SitemapGen4j is a library to generate XML sitemaps in Java.

Overview

sitemapgen4j

SitemapGen4j is a library to generate XML sitemaps in Java.

What's an XML sitemap?

Quoting from sitemaps.org:

Sitemaps are an easy way for webmasters to inform search engines about pages on their sites that are available for crawling. In its simplest form, a Sitemap is an XML file that lists URLs for a site along with additional metadata about each URL (when it was last updated, how often it usually changes, and how important it is, relative to other URLs in the site) so that search engines can more intelligently crawl the site.

Web crawlers usually discover pages from links within the site and from other sites. Sitemaps supplement this data to allow crawlers that support Sitemaps to pick up all URLs in the Sitemap and learn about those URLs using the associated metadata. Using the Sitemap protocol does not guarantee that web pages are included in search engines, but provides hints for web crawlers to do a better job of crawling your site.

Sitemap 0.90 is offered under the terms of the Attribution-ShareAlike Creative Commons License and has wide adoption, including support from Google, Yahoo!, and Microsoft.
^^^^^^^^^^^^^^^^
*ABOUT THIS TASK*
From the SitemapGen4j overview, list the three pieces of metadata about each URL that are given in parentheses after "additional metadata about each URL".

*MATERIAL SHOWN*
^^^^^^^^^^^^^^^^
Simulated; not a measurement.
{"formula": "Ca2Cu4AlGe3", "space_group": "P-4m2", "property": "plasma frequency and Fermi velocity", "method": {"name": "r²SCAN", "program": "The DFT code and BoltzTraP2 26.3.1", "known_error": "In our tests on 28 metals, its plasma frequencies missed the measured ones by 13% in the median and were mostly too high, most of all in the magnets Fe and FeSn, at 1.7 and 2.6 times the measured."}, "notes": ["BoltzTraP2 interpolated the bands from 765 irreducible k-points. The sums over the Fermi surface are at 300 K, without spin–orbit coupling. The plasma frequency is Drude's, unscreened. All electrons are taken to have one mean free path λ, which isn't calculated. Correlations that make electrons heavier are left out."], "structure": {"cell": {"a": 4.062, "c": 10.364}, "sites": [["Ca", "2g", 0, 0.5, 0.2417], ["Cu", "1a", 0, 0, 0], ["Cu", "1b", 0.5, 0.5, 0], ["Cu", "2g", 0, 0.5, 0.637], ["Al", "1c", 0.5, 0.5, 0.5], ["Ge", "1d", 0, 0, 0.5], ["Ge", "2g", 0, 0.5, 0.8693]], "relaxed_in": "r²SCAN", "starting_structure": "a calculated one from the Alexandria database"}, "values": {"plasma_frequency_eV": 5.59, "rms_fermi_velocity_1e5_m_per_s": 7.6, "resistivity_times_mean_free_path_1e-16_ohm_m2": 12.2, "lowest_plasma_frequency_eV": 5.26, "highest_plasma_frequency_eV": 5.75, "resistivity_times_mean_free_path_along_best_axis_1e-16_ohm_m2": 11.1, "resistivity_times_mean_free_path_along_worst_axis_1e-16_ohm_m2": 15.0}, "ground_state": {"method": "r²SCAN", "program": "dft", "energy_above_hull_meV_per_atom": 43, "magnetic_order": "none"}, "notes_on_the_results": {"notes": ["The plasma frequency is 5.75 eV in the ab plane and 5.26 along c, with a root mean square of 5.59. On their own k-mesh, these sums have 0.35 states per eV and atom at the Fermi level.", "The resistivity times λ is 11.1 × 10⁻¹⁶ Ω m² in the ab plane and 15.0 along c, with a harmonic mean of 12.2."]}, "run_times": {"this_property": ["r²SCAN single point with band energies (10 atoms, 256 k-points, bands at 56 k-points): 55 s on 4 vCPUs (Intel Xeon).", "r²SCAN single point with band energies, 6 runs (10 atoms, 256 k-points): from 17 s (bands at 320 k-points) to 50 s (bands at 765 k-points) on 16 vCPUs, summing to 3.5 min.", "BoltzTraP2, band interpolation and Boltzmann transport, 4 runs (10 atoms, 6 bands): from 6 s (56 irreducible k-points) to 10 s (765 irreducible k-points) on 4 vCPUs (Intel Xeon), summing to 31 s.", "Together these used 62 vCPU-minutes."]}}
^^^^^^^^^^^^^^^^
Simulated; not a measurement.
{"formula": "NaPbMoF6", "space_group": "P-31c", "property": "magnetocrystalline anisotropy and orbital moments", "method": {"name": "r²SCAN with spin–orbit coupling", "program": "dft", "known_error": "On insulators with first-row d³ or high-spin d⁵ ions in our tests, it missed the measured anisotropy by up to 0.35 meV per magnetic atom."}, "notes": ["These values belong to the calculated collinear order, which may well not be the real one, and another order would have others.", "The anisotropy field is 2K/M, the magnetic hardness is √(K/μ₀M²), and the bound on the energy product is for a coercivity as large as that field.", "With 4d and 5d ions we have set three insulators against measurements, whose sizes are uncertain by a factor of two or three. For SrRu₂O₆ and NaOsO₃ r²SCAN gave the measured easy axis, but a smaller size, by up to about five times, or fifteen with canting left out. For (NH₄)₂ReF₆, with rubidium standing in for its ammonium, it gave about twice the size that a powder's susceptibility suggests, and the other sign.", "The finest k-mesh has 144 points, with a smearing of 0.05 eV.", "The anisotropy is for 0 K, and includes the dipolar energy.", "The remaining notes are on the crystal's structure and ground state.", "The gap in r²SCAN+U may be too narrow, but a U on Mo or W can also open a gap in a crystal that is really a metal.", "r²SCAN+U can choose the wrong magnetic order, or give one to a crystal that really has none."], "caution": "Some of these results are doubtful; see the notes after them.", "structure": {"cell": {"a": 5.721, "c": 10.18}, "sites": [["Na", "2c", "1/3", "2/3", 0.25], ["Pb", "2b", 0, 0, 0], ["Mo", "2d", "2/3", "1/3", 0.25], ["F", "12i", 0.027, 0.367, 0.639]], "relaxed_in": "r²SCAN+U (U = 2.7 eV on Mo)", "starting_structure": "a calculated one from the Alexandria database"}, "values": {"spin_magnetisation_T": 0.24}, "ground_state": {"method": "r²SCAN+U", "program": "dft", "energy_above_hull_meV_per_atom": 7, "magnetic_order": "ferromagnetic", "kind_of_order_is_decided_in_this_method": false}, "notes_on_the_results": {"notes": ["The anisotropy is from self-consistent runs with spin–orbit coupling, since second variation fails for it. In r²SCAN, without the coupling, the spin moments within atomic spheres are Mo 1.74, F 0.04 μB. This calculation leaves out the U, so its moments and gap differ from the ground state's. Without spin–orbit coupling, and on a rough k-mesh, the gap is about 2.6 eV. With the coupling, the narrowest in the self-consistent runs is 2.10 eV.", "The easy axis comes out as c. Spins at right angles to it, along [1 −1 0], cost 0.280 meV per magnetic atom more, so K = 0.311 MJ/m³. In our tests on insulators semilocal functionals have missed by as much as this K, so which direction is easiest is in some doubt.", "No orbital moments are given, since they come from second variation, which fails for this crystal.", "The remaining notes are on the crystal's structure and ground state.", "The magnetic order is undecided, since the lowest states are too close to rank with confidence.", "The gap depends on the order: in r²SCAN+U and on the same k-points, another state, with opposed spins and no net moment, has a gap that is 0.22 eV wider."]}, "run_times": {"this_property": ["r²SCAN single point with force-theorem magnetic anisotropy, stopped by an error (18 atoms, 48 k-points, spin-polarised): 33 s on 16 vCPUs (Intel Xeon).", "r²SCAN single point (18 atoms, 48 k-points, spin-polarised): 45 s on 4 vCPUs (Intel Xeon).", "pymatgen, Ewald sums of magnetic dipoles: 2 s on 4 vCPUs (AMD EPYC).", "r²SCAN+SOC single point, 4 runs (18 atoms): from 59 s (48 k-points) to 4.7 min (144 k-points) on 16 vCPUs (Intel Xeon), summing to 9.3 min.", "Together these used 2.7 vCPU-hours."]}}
^^^^^^^^^^^^^^^^
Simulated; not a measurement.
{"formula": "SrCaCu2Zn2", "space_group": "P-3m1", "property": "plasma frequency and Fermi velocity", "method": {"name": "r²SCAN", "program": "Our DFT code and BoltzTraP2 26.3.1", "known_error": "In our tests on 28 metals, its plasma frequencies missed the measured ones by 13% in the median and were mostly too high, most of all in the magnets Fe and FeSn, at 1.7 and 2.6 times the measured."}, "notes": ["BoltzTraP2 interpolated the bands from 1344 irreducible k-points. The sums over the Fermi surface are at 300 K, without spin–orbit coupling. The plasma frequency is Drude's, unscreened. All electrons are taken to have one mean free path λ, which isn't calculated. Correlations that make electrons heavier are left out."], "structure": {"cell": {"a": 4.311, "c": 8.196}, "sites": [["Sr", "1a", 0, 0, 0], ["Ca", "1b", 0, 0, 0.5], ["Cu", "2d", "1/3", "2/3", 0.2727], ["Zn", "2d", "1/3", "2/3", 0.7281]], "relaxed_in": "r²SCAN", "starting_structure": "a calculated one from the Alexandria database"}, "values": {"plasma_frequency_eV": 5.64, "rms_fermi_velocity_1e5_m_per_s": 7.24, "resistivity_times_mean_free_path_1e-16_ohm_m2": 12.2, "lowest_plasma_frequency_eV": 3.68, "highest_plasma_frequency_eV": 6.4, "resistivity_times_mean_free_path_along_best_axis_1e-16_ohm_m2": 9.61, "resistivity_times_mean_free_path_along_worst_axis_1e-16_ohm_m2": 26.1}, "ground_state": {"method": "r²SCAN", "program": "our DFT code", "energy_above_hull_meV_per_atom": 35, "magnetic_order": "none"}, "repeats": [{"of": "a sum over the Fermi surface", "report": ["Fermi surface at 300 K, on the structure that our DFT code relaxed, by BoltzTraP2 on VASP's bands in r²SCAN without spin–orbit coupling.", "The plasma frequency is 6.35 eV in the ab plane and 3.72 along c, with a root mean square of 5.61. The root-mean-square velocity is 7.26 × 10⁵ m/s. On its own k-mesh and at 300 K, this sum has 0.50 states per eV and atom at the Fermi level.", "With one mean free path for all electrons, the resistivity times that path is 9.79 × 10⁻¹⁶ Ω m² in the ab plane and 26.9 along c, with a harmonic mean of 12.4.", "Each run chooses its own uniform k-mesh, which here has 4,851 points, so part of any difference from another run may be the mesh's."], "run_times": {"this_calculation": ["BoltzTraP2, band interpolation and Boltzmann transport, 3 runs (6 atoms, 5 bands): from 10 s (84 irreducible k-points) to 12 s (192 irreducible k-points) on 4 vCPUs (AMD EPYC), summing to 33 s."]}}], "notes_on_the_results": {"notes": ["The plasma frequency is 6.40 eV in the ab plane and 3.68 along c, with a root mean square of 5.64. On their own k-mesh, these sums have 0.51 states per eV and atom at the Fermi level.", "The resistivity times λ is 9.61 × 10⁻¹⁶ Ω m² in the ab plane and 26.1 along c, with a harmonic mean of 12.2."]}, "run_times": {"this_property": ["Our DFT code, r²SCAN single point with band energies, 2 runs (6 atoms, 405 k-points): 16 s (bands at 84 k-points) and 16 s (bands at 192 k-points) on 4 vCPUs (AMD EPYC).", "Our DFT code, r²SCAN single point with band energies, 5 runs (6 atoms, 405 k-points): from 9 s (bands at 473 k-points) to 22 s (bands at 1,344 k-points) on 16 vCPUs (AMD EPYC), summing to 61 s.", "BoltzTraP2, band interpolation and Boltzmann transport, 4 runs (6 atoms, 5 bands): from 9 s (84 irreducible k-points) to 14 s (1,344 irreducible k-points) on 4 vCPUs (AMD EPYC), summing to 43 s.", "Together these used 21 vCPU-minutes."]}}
^^^^^^^^^^^^^^^^
*ANSWER SECTION*
- When it was last updated
- How often it usually changes
- How important it is, relative to other URLs in the site